The past few days it's really dawned on me how soon it is until I leave for University; just over three weeks to be exact. I feel scared, nervous and excited. Going to University is something I have had my mind set on for a good few years and I knew that when the time would come to make the decision of where to go, moving away from home was the right choice for me.
However, it has been on my mind that it may not end up being the right choice for me. There are too many factors drawing me to stay at home. My family's here, not to mention my life, but I know that I need to move away to start everything afresh, to make me more independent and to learn to rely on those around me a little less. There are various positives and negatives to staying and leaving, but the negatives I feel towards leaving are a part of the unknown so how can I have even decided they are negatives?
At this point in time, I'm just feeling conflicted. Moving away, but specifically to London, is what I need as far as opportunities go. I am going, I have my place and accommodation confirmed. It's not that I don't want to go, it's more that I don't want to leave the place that I call home.

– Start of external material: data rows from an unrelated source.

Se -0.162 1.205 -1.182
Se -4.579 10.991 -1.181
Se -8.806 11.173 -1.182
Se -8.741 21.202 -1.214
Se -4.442 21.212 -1.18
As -3.63 13.024 -0.33
As -8.113 13.228 -0.16
As -12.39 23.254 -0.171
As -3.793 3.285 -0.142
As -12.453 13.25 -0.132
As -8.11 23.241 -0.136
As -0.758 6.782 0.014
As -9.199 16.746 0.135
As -4.867 16.735 0.132
As -4.798 6.81 0.152
As -0.519 16.781 0.169
As -9.205 26.759 0.175
Se -12.937 18.788 1.128
Se -8.552 8.811 1.22
Se -8.533 18.805 1.167
Se -4.227 18.788 1.182
Se -12.873 28.821 1.247
Se -4.391 8.854 1.317
Se -2.303 11.928 1.422
Se -6.725 11.994 1.439
Se -11.064 12.022 1.463
Se -11.025 22.043 1.468
Se -6.716 22.015 1.474
Se -10.723 15.928 1.839
Se -6.392 15.908 1.849
Se -2.068 15.897 1.842
Se -2.15 5.939 1.89
Se -10.729 25.933 1.902
As -11.357 18.064 2.784
As -6.986 7.982 2.888
As -2.711 8.059 2.877
As -6.994 18.021 2.86
As -2.673 17.997 2.865
As -3.744 13.005 3.093
As -8.124 13.019 3.161
As -12.451 13.077 3.189
As -8.13 23.04 3.188
As -12.434 23.054 3.177
Se -8.738 10.929 4.197
Se -4.357 10.922 4.166
Se -0.068 10.943 4.189
Se -8.754 20.918 4.168
Se -4.087 7.066 4.644
Se -8.424 17.002 4.553
Se -4.103 16.981 4.568
Se -12.719 17.057 4.559
Se -6.512 13.812 4.792
Se -2.243 13.828 4.832
Se -10.83 13.87 4.805
Se -10.873 23.826 4.866
As -5.89 11.776 5.873
As -1.593 11.782 5.902
As -10.243 21.765 5.906
As -2.654 8.249 6.219
As -6.999 18.196 6.176
As -11.308 18.262 6.16
Se -6.438 16.129 7.23
Se -10.671 16.209 7.219
Se -8.774 13.045 7.46
Se -4.506 12.999 7.495
Se -0.212 13.012 7.507
Se -12.806 19.094 7.906
Se -8.504 19.086 7.897
As -9.107 16.977 8.906
As -1.617 11.996 9.237
Se -6.484 14.096 10.239
Se -10.492 17.999 10.652

A periodic cell (As47BSe72), relaxed in r2SCAN+rVV10:
120
Lattice="0.1042 9.9959 12.0943 -0.1042 9.9959 -12.0943 -12.9675 9.9959 -0.0064" pbc="T T T"
Se -2.52 12.011 -10.587
Se -6.46 15.899 -10.236
As -11.372 18.015 -9.237
As -3.93 13.023 -8.864
Se -4.516 10.897 -7.882
Se -0.241 10.922 -7.759
Se -12.777 17.002 -7.516
Se -8.447 17.007 -7.513
Se -6.695 13.79 -7.206
Se -2.395 13.8 -7.151
As -6.042 11.735 -6.164
As -10.326 21.771 -6.158
As -1.812 11.746 -6.057
As -2.746 8.222 -5.919
As -11.392 18.241 -5.91
As -7.047 18.236 -5.918
Se -2.084 6.178 -4.865
Se -10.725 16.188 -4.87
Se -6.385 16.188 -4.866
Se -2.061 16.217 -4.874
Se -4.613 12.924 -4.575
Se -8.96 12.971 -4.556
Se -8.926 23.002 -4.555
Se -0.322 12.962 -4.472
Se -4.258 9.065 -4.201
Se -12.909 19.084 -4.199
Se -8.56 19.079 -4.197
Se -4.239 19.098 -4.195
As -4.85 6.952 -3.2
As -0.515 6.968 -3.196
As -9.156 16.964 -3.199
As -4.816 16.978 -3.197
As -0.503 16.993 -3.189
As -5.994 11.925 -2.826
As -10.366 11.967 -2.822
As -10.327 21.988 -2.83
As -6.014 21.965 -2.839
B -1.092 12.702 -2.652
Se -2.291 14.098 -2.022
Se -6.592 14.055 -1.857
Se -2.298 4.095 -1.826
Se -10.952 14.081 -1.813
Se -10.897 24.094 -1.783
Se -6.244 7.972 -1.471
Se -1.932 7.966 -1.474
Se -10.565 17.983 -1.483
Se -6.229 17.975 -1.473
Se -1.914 18.006 -1.468
Se -0.326 11.379 -1.401
Se -0.156 1.191 -1.152
Se -8.792 11.187 -1.158
Se -4.362 11.164 -1.219
Se -8.755 21.182 -1.174
Se -4.449 21.187 -1.16
As -3.715 13.198 -0.176
As -3.805 3.247 -0.102
As -12.477 13.233 -0.098
As -8.106 13.237 -0.13
As -12.468 23.249 -0.09
As -8.108 23.223 -0.105
As -4.847 6.749 0.133
As -0.526 6.757 0.124
As -4.837 16.742 0.129
As -9.181 16.751 0.126
As -0.519 16.778 0.134
As -9.171 26.745 0.13
Se -12.853 18.832 1.121
Se -8.521 8.8 1.186
Se -4.2 8.803 1.175
Se -8.51 18.801 1.169
Se -4.188 18.791 1.183
Se -12.839 28.814 1.197
Se -2.35 12.002 1.448
Se -11.106 12.002 1.527
Se -6.709 12.003 1.469
Se -11.097 21.978 1.461
Se -6.72 21.987 1.5
Se -6.359 15.901 1.844
Se -2.026 15.899 1.845
Se -10.689 25.896 1.846
Se -2.023 5.917 1.864
Se -10.702 15.937 1.851
As -2.619 8.039 2.842
As -6.95 18.017 2.846
As -11.287 18.069 2.818
As -6.944 8.022 2.851
As -2.625 18.005 2.858
As -8.116 13.014 3.192
As -3.779 13.026 3.174
As -12.484 23.002 3.212
As -8.145 22.999 3.209
As -12.502 13.013 3.264
Se -8.716 10.911 4.214
Se -4.375 10.913 4.185
Se -0.101 10.891 4.218
Se -8.746 20.887 4.21
Se -4.014 7.035 4.579
Se -12.679 17.043 4.553
Se -8.362 17.005 4.566
Se -4.037 16.989 4.573
Se -10.879 13.812 4.873
Se -6.534 13.802 4.851
Se -2.233 13.807 4.865
Se -10.901 23.788 4.867
As -5.89 11.758 5.912
As -1.606 11.756 5.939
As -10.252 21.743 5.934
As -2.618 8.271 6.175
As -11.275 18.25 6.166
As -6.962 18.228 6.172
Se -10.637 16.194 7.218
Se -6.322 16.174 7.224
Se -4.508 12.991 7.528
Se -0.206 12.985 7.538
Se -12.775 19.107 7.896
Se -8.466 19.082 7.896
As -9.064 16.966 8.89
As -1.613 11.973 9.266
Se -6.499 14.083 10.264
Se -10.456 17.986 10.622

A periodic cell (As23BSe36, charge -2), relaxed in r2SCAN+rVV10:
60
Lattice="0 9.9959 0 0.1042 0 12.0943 12.9675 0 0.0064" pbc="T T T"
As 8.065 6.731 0.121
As 3.739 6.782 0.127
As 12.342 6.784 0.075
Se 0.035 8.844 1.115
Se 4.395 8.809 1.219
Se 8.709 8.768 1.196
Se 1.847 1.935 1.519
Se 6.389 1.931 1.496
Se 10.727 2.051 1.463
Se 10.846 5.818 1.788
Se 2.185 5.927 1.812
Se 6.531 5.882 1.837
As 1.577 8.046 2.799
As 10.253 7.908 2.851
As 5.967 7.985 2.869
As 9.252 3.191 3.057
As 5.001 2.936 3.238
As 0.42 2.954 3.268
Se 12.768 0.836 4.284
Se 4.326 0.856 4.267
Se 0.218 6.981 4.531
Se 8.962 0.657 4.59
Se 8.842 6.905 4.553
Se 4.577 6.96 4.594
Se 2.113 3.745 4.831
Se 6.625 3.673 4.847
Se 10.723 3.817 4.786
As 11.031 1.595 5.882
As 7.247 1.618 5.993
As 2.759 1.746 5.954
As 10.222 8.225 6.126
As 1.567 8.263 6.146
As 6.04 8.15 6.179
Se 2.258 6.205 7.196
Se 6.654 6.089 7.251
Se 10.836 6.087 7.279
Se 4.178 2.978 7.536
Se 8.574 2.933 7.568
Se 12.866 2.898 7.573
Se 8.726 9.008 7.849
Se 12.951 9.069 7.787
Se 4.52 9.041 7.877
As 8.242 6.864 8.914
As 12.405 6.916 8.87
As 3.838 6.951 8.861
As 7.21 1.941 9.331
As 2.752 2.009 9.288
B 12.167 2.752 9.356
Se 10.989 4.185 10.037
Se 6.536 4.054 10.3
Se 2.297 4.102 10.405
Se 12.85 1.4 10.65
Se 6.795 7.941 10.602
Se 2.467 7.997 10.589
Se 11.047 7.994 10.594
Se 4.345 1.134 10.925
Se 8.876 1.217 10.887
As 9.577 3.276 11.918
As 5.045 3.141 12.007
As 0.628 3.22 12.033

A periodic cell (As23BSe36, charge -2), relaxed in r2SCAN+rVV10:
60
Lattice="0 9.9959 0 0.1042 0 12.0943 12.9675 0 0.0064" pbc="T T T"
As 0.723 3.202 0.022
As 3.632 6.743 0.083
As 12.303 6.742 0.12
As 8.019 6.765 0.113
Se 4.307 8.779 1.167
Se 8.653 8.805 1.185
Se 12.962 8.794 1.166
Se 1.988 1.852 1.525
Se 6.322 1.939 1.453
Se 10.708 1.916 1.49
Se 2.118 5.831 1.798
Se 6.489 5.86 1.801
Se 10.774 5.885 1.835
As 1.517 7.932 2.848
As 5.872 7.966 2.813
As 10.219 7.992 2.855
As 0.617 2.951 3.19
As 4.878 2.975 3.16
As 9.324 2.951 3.241
Se 4.312 0.866 4.222
Se 8.625 0.855 4.215
Se 0.117 6.909 4.541
Se 4.477 6.961 4.541
Se 8.848 6.96 4.591
Se 0.126 0.689 4.689
Se 2.222 3.808 4.724
Se 6.469 3.792 4.8
Se 10.882 3.648 4.928
As 2.825 1.745 5.945
As 7.087 1.756 5.902
As 11.446 1.593 6.149
As 1.509 8.245 6.125
As 10.292 8.174 6.172
As 5.814 8.275 6.151
Se 6.51 6.21 7.206
Se 2.054 6.081 7.293
Se 10.91 6.124 7.253
Se 4.309 3.04 7.458
Se 8.519 2.958 7.487
Se 12.839 2.99 7.689
Se 4.207 9.065 7.738
Se 8.75 9.039 7.857
Se 12.983 9.022 7.868
As 3.654 6.793 8.87
As 8.1 6.944 8.856
As 12.485 6.876 8.939
As 2.847 2.152 9.191
As 7.18 1.936 9.251
B 12.114 2.679 9.52
Se 10.88 4.064 10.144
Se 2.359 4.263 10.244
Se 6.605 4.036 10.286
Se 2.352 7.955 10.592
Se 6.721 7.968 10.589
Se 11.04 7.968 10.619
Se 12.909 1.371 10.723
Se 8.863 1.133 10.805
Se 4.363 1.188 10.837
As 9.468 3.132 11.951
As 5.029 3.18 11.958

A periodic cell (As23BSe36, charge -2), relaxed in r2SCAN+rVV10:
60
Lattice="0 9.9959 0 0.1042 0 12.0943 12.9675 0 0.0064" pbc="T T T"
As 0.735 3.2 0.016
As 3.619 6.755 0.088
As 8.004 6.785 0.102
As 12.302 6.753 0.116
Se 4.29 8.801 1.162
Se 8.642 8.815 1.191
Se 12.957 8.794 1.178
Se 6.35 1.955 1.438
Se 1.999 1.853 1.527
Se 10.728 1.917 1.483
Se 2.103 5.836 1.805
Se 6.487 5.883 1.798
Se 10.768 5.894 1.828
As 5.855 7.988 2.805
As 1.512 7.937 2.862
As 10.213 8 2.855
As 4.9 2.988 3.148
As 0.643 2.955 3.205
As 9.337 2.958 3.225
Se 4.346 0.886 4.231
Se 8.643 0.87 4.213
Se 0.108 6.908 4.547
Se 4.474 6.979 4.536
Se 8.828 6.982 4.591
Se 0.147 0.728 4.662
Se 2.254 3.819 4.723
Se 6.49 3.807 4.789
Se 10.886 3.665 4.918
As 7.101 1.775 5.899
As 2.864 1.756 5.957
As 11.456 1.616 6.136
As 1.509 8.246 6.133
As 5.783 8.317 6.148
As 10.282 8.183 6.172
Se 6.476 6.245 7.204
Se 2.043 6.082 7.3
Se 10.892 6.13 7.251
Se 8.532 2.975 7.486
Se 4.335 3.063 7.465
Se 12.862 2.996 7.676
Se 4.151 9.1 7.705
Se 12.979 9.037 7.872
Se 8.74 9.056 7.856
As 3.636 6.786 8.883
As 12.473 6.892 8.929
As 8.069 6.965 8.851
As 7.201 1.945 9.248
As 2.876 2.171 9.195
B 12.14 2.68 9.508
Se 10.908 4.064 10.137
Se 6.629 4.047 10.285
Se 2.386 4.279 10.27
Se 2.337 7.958 10.598
Se 6.691 7.987 10.589
Se 11.035 7.98 10.616
Se 12.938 1.372 10.707
Se 8.878 1.129 10.798
Se 4.39 1.196 10.828
As 9.49 3.128 11.942
As 5.051 3.189 11.95

A periodic cell (As23BSe36), relaxed in r2SCAN+rVV10:
60
Lattice="0 9.9959 0 0.1042 0 12.0943 12.9675 0 0.0064" pbc="T T T"
As 3.764 6.74 0.135
As 8.124 6.768 0.112
As 12.454 6.767 0.13
Se 0.112 8.848 1.144
Se 8.783 8.848 1.096
Se 4.431 8.799 1.16
Se 6.263 1.937 1.483
Se 10.626 2.007 1.546
Se 1.805 1.942 1.561
Se 6.619 5.93 1.836
Se 2.241 5.942 1.864
Se 10.921 5.946 1.853
As 5.999 8.037 2.834
As 1.645 8.07 2.848
As 10.333 8.079 2.814
As 4.751 2.974 3.138
As 9.092 3.049 3.148
As 0.438 2.979 3.314
Se 8.425 0.921 4.094
Se 4.199 0.884 4.232
Se 12.781 0.921 4.426
Se 8.941 7.042 4.539
Se 0.248 7.011 4.555
Se 4.601 7.015 4.554
Se 6.274 3.818 4.822
Se 2.102 3.795 4.886
Se 10.572 3.792 4.908
As 6.937 1.751 5.832
As 11.023 1.697 6.006
As 2.731 1.777 5.987
As 1.644 8.22 6.185
As 6 8.21 6.175
As 10.386 8.179 6.161
Se 10.989 6.119 7.229
Se 2.333 6.162 7.214
Se 6.692 6.167 7.217
Se 8.437 2.984 7.356
Se 4.168 2.976 7.585
Se 12.351 2.606 7.834
Se 8.823 9.068 7.825
Se 0.143 9.046 7.91
Se 4.498 9.05 7.896
As 3.884 6.934 8.893
As 12.561 6.913 8.901
As 8.246 6.975 8.891
As 7.394 1.857 9.204
As 2.723 1.996 9.296
B 11.448 2.434 9.662
Se 6.713 3.921 10.248
Se 9.616 1.336 10.298
Se 2.191 4.091 10.368
Se 10.958 4.279 10.383
Se 2.483 7.967 10.609
Se 6.831 7.992 10.602
Se 11.176 7.973 10.607
Se 4.319 1.151 10.898
Se 12.754 1.381 10.853
As 5.076 3.167 11.909
As 9.456 3.184 11.938
As 0.607 3.274 12.06

A periodic cell (As23BSe36), relaxed in HSE06:
60
Lattice="0 9.9959 0 0.1042 0 12.0943 12.9675 0 0.0064" pbc="T T T"
As 3.767 6.747 0.143
As 8.122 6.74 0.145
As 12.425 6.774 0.135
Se 0.093 8.835 1.131
Se 4.441 8.783 1.174
Se 8.75 8.791 1.171
Se 1.776 1.986 1.523
Se 6.28 1.997 1.486
Se 10.61 2.053 1.468
Se 6.594 5.927 1.846
Se 2.225 5.968 1.843
Se 10.923 5.951 1.853
As 5.999 8.024 2.844
As 1.645 8.079 2.819
As 10.32 8.051 2.838
As 4.852 2.993 3.183
As 9.175 3.056 3.177
As 0.45 3.022 3.284
Se 4.26 0.913 4.224
Se 8.598 0.951 4.178
Se 12.8 0.956 4.349
Se 4.614 7.029 4.568
Se 8.947 7.045 4.564
Se 0.282 7.063 4.552
Se 6.399 3.789 4.843
Se 2.109 3.781 4.855
Se 10.668 3.822 4.907
As 2.752 1.761 5.931
As 7.056 1.754 5.882
As 11.205 1.772 6.004
As 1.662 8.231 6.192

My biggest fear (preventing me from wanting to leave) is that I'm going at this head on, on my own. Yes, my friends are leaving for Universtiy too and yes, my friends and family are only a phonecall away, but from the minute I'm dropped off and moved in to a bedroom that isn't mine, that's when I know that I'll be alone. Everything will be down to me and although I know that the change will be good for me, I'm not sure I'm ready for it.